Question

If \(x=a(\theta +sin\theta)\) and \(y=a(3-cos\theta)\) find \(\frac{\mathrm{d} y}{\mathrm{d} x}\) at \(\theta =\frac{\pi}{2}\)

Answer 1

Correct Answer - Option 2 : 1

 

Concept:

Differentiate the x and y with respect to \(θ\)

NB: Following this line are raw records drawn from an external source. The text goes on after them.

First-principles data

Cr3Si-type V3Ge by MS2 => DOS near EF (about ±0.2 eV) 1.365 states/eV per atom
WMoCSi in P3m1 by DFT-LDA => DOS near EF (about ±0.2 eV) 0.344 states/eV per atom, average electron speed at the Fermi level 4.494 10⁵ m/s
PtSb in P63/mmc, #194, on the lattice of NiSb by r2SCAN meta-GGA => DOS near EF (about ±0.2 eV) 0.289 states/eV per atom, average electron speed at the Fermi level 9.582 10⁵ m/s, isotropically averaged Drude plasma energy 7.119 eV, Drude plasma frequency for light polarized in the basal plane 7.130 eV, unscreened plasma frequency along c 7.095 eV, ρ0λ averaged over transport directions 10.93 10⁻¹⁶ Ω m²
VNb3N4 in P-6m2, #187 by r2SCAN meta-GGA => DOS near EF (about ±0.2 eV) 0.108 states/eV per atom
AgSn3 in P-6m2, #187 by r2SCAN meta-GGA => DOS near EF (about ±0.2 eV) 0.436 states/eV per atom, isotropically averaged Drude plasma energy 8.041 eV, Drude plasma frequency for light polarized in the basal plane 8.636 eV, unscreened plasma frequency along c 6.694 eV, ρ0λ averaged over transport directions 9.360 10⁻¹⁶ Ω m², (ρλ)_ab 8.492 10⁻¹⁶ Ω m²
bcc Rb, +2.4% biaxial strain in the (111) plane by r2SCAN meta-GGA => DOS near EF (about ±0.2 eV) 0.828 states/eV per atom, average electron speed at the Fermi level 8.233 10⁵ m/s, isotropically averaged Drude plasma energy 3.775 eV, Drude plasma frequency for light polarized in the basal plane 3.776 eV, unscreened plasma frequency along c 3.773 eV, ρ0λ averaged over transport directions 27.07 10⁻¹⁶ Ω m² [measured: unstrained Rb (Im-3m): plasma energy 3.65 eV (from optical plasma edge, core polarisation neglected)]
Ta2VN3 in P-6m2, #187 by DFT-LDA => DOS near EF (about ±0.2 eV) 0.097 states/eV per atom
CaGe in Cmcm, #63 by PBEsol+SOC => DOS near EF (about ±0.2 eV) 0.442 states/eV per atom
rock-salt ScAs, -2.4% biaxial strain in the (001) plane by DFT (PBEsol) => DOS near EF (about ±0.2 eV) 0.137 states/eV per atom, isotropically averaged Drude plasma energy 3.323 eV, Drude plasma frequency for light polarized in the basal plane 3.376 eV, unscreened plasma frequency along c 3.215 eV, ρ0λ averaged over transport directions 34.25 10⁻¹⁶ Ω m², (ρλ)_ab 33.24 10⁻¹⁶ Ω m²
MoH2 in I4/mmm, on the lattice of TiH2 by r2SCAN meta-GGA => DOS near EF (about ±0.2 eV) 0.403 states/eV per atom, average electron speed at the Fermi level 5.578 10⁵ m/s, G_VRH 92.35 GPa, Young's modulus E in the Hill approximation 242.4 GPa, elastic stiffness constant C11 352.8 GPa, elastic stiffness constant C12 129.5 GPa
B32 LiAl by RPBE+SOC => DOS near EF (about ±0.2 eV) 0.170 states/eV per atom, average electron speed at the Fermi level 5.419 10⁵ m/s
D022 NbAl3 in I4/mmm, #139 by r2SCAN meta-GGA => DOS near EF (about ±0.2 eV) 0.116 states/eV per atom, isotropically averaged Drude plasma energy 1.643 eV, Drude plasma frequency for light polarized in the basal plane 1.613 eV, unscreened plasma frequency along c 1.702 eV, ρ0λ averaged over transport directions 74.26 10⁻¹⁶ Ω m², (ρλ)_ab 78.87 10⁻¹⁶ Ω m²
ReC2 in P63/mmc, on the lattice of ReB2 by DFT (PBE) => DOS near EF (about ±0.2 eV) 0.562 states/eV per atom
D022 VAl3 in I4/mmm, -0.8% uniaxial strain along [110] by DFT (PBE) (remark: doubtful) => DOS near EF (about ±0.2 eV) 0.196 states/eV per atom
TaWC2 in P-6m2, #187 by WC => DOS near EF (about ±0.2 eV) 0.415 states/eV per atom
Nb3In in Pm-3n by r2SCAN meta-GGA => DOS near EF (about ±0.2 eV) 1.478 states/eV per atom
CoAl in Pm-3m, on the lattice of RuAl by r2SCAN meta-GGA => DOS near EF (about ±0.2 eV) 0.573 states/eV per atom, average electron speed at the Fermi level 4.196 10⁵ m/s, spin polarization near the Fermi level 39.72 %, highest spin magnetic moment among all atomic sites 0.528 μ_B, isotropically averaged Drude plasma energy 4.939 eV, ρ0λ averaged over transport directions 9.910 10⁻¹⁶ Ω m²
TiAl3 in P4/mmm, #123, on the lattice of CoAl3 by WC => DOS near EF (about ±0.2 eV) 0.720 states/eV per atom
B2 RuAl in Pm-3m by DFT (PBEsol) => DOS near EF (about ±0.2 eV) 0.789 states/eV per atom, average electron speed at the Fermi level 5.598 10⁵ m/s, isotropically averaged Drude plasma energy 7.845 eV, ρ0λ averaged over transport directions 5.556 10⁻¹⁶ Ω m²
AuIn2Sn in P-6m2, on the lattice of AuAg2Sn by DFT (PBEsol) => DOS near EF (about ±0.2 eV) 0.343 states/eV per atom, isotropically averaged Drude plasma energy 9.636 eV, Drude plasma frequency for light polarized in the basal plane 9.598 eV, unscreened plasma frequency along c 9.711 eV, ρ0λ averaged over transport directions 7.682 10⁻¹⁶ Ω m², (ρλ)_ab 7.770 10⁻¹⁶ Ω m²
IrO2 in P42/mnm, #136, -2.4% biaxial strain in the (001) plane by BLYP => DOS near EF (about ±0.2 eV) 0.518 states/eV per atom, E(ε) − E(0) 18.54 meV atom⁻¹, average in-plane normal stress (+ tensile, − compressive) -10.93 GPa
Mo2RuCu in P4mm, #99, on the lattice of Ti2RuCu by DFT (PBEsol) => DOS near EF (about ±0.2 eV) 1.046 states/eV per atom, average electron speed at the Fermi level 2.499 10⁵ m/s, isotropically averaged Drude plasma energy 4.066 eV, Drude plasma frequency for light polarized in the basal plane 4.028 eV, unscreened plasma frequency along c 4.141 eV, ρ0λ averaged over transport directions 9.750 10⁻¹⁶ Ω m²
B2 LuAu in Pm-3m by DFT (PBEsol) => DOS near EF (about ±0.2 eV) 0.479 states/eV per atom, average electron speed at the Fermi level 7.145 10⁵ m/s, isotropically averaged Drude plasma energy 5.901 eV, ρ0λ averaged over transport directions 11.37 10⁻¹⁶ Ω m²
FeSe2 in Pnnm, on the lattice of FeTe2 by DFT (PBEsol) (remark: doubtful) => DOS near EF (about ±0.2 eV) 1.200 states/eV per atom
YB6 in Pm-3m, #221 by DFT-LDA => DOS near EF (about ±0.2 eV) 0.116 states/eV per atom
B2 ScRu by r2SCAN meta-GGA => DOS near EF (about ±0.2 eV) 0.793 states/eV per atom, average electron speed at the Fermi level 5.906 10⁵ m/s, isotropically averaged Drude plasma energy 7.669 eV, ρ0λ averaged over transport directions 6.422 10⁻¹⁶ Ω m²
WRu2Al in Fm-3m, on the lattice of NbRu2Al by DFT (PBEsol) => DOS near EF (about ±0.2 eV) 1.199 states/eV per atom, average electron speed at the Fermi level 2.335 10⁵ m/s
δ-HfN by optB88-vdW => DOS near EF (about ±0.2 eV) 0.307 states/eV per atom, average electron speed at the Fermi level 10.91 10⁵ m/s, isotropically averaged Drude plasma energy 9.201 eV, ρ0λ averaged over transport directions 6.580 10⁻¹⁶ Ω m² [measured: HfN (Fm-3m): plasma energy 8.09 eV (film, 295 K, Drude-Lorentz fit to published optical spectra)]
Heusler LiPd2Ge in Fm-3m, #225, -3% uniaxial strain along [001], other dimensions held by DFT (PBEsol) => DOS near EF (about ±0.2 eV) 0.444 states/eV per atom, average electron speed at the Fermi level 7.034 10⁵ m/s, isotropically averaged Drude plasma energy 7.159 eV, Drude plasma frequency for light polarized in the basal plane 7.386 eV, unscreened plasma frequency along c 6.681 eV, ρ0λ averaged over transport directions 7.705 10⁻¹⁶ Ω m²
ScSe in Fm-3m, on the lattice of ScS by RPBE => DOS near EF (about ±0.2 eV) 0.530 states/eV per atom, average electron speed at the Fermi level 7.246 10⁵ m/s, isotropically averaged Drude plasma energy 6.447 eV, ρ0λ averaged over transport directions 9.037 10⁻¹⁶ Ω m²
PtSnO2 in R-3m, #166, on the lattice of PtCoO2 by DFT (PBE) => DOS near EF (about ±0.2 eV) 0.321 states/eV per atom
δ-TiN, +1.6% uniaxial strain along [111] by optB88-vdW => DOS near EF (about ±0.2 eV) 0.439 states/eV per atom, average electron speed at the Fermi level 6.750 10⁵ m/s, isotropically averaged Drude plasma energy 7.491 eV, Drude plasma frequency for light polarized in the basal plane 7.562 eV, unscreened plasma frequency along c 7.346 eV, ρ0λ averaged over transport directions 6.127 10⁻¹⁶ Ω m² [measured: unstrained TiN (Fm-3m): plasma energy 7 eV]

\(\Rightarrow \frac{\mathrm{d}y }{\mathrm{d} x}=\frac{\frac{\mathrm{d} y}{\mathrm{d} θ }}{\frac{\mathrm{d} x}{\mathrm{d} θ }}\)

Calculation:

Given: \(x=a(θ +sinθ)\)

Differentiation with respect to θ 

\(\Rightarrow \frac{\mathrm{d} x}{\mathrm{d} θ }=a(1+cosθ )\)

Now, \(y=a(3-cos\theta)\)

Differentiation with respect to θ 

\(\Rightarrow \frac{\mathrm{d} y}{\mathrm{d} θ }=a(sinθ )\)

 

\(\Rightarrow \frac{\mathrm{d}y }{\mathrm{d} x}=\frac{\frac{\mathrm{d} y}{\mathrm{d} θ }}{\frac{\mathrm{d} x}{\mathrm{d} θ }}\)

\(\Rightarrow \frac{\mathrm{d} y}{\mathrm{d} x}=\frac{sinθ }{1+cosθ }\)

Putting the value of \(θ=\pi/2\) we get

\(\Rightarrow \frac{\mathrm{d} y}{\mathrm{d} x}=\frac{sin\frac{\pi}{2}}{1+cos\frac{\pi}{2}}\)

\(\Rightarrow \frac{\mathrm{d} y}{\mathrm{d} x}_{θ =\frac{\pi}{2}}=1\)

Hence, option 2 is correct.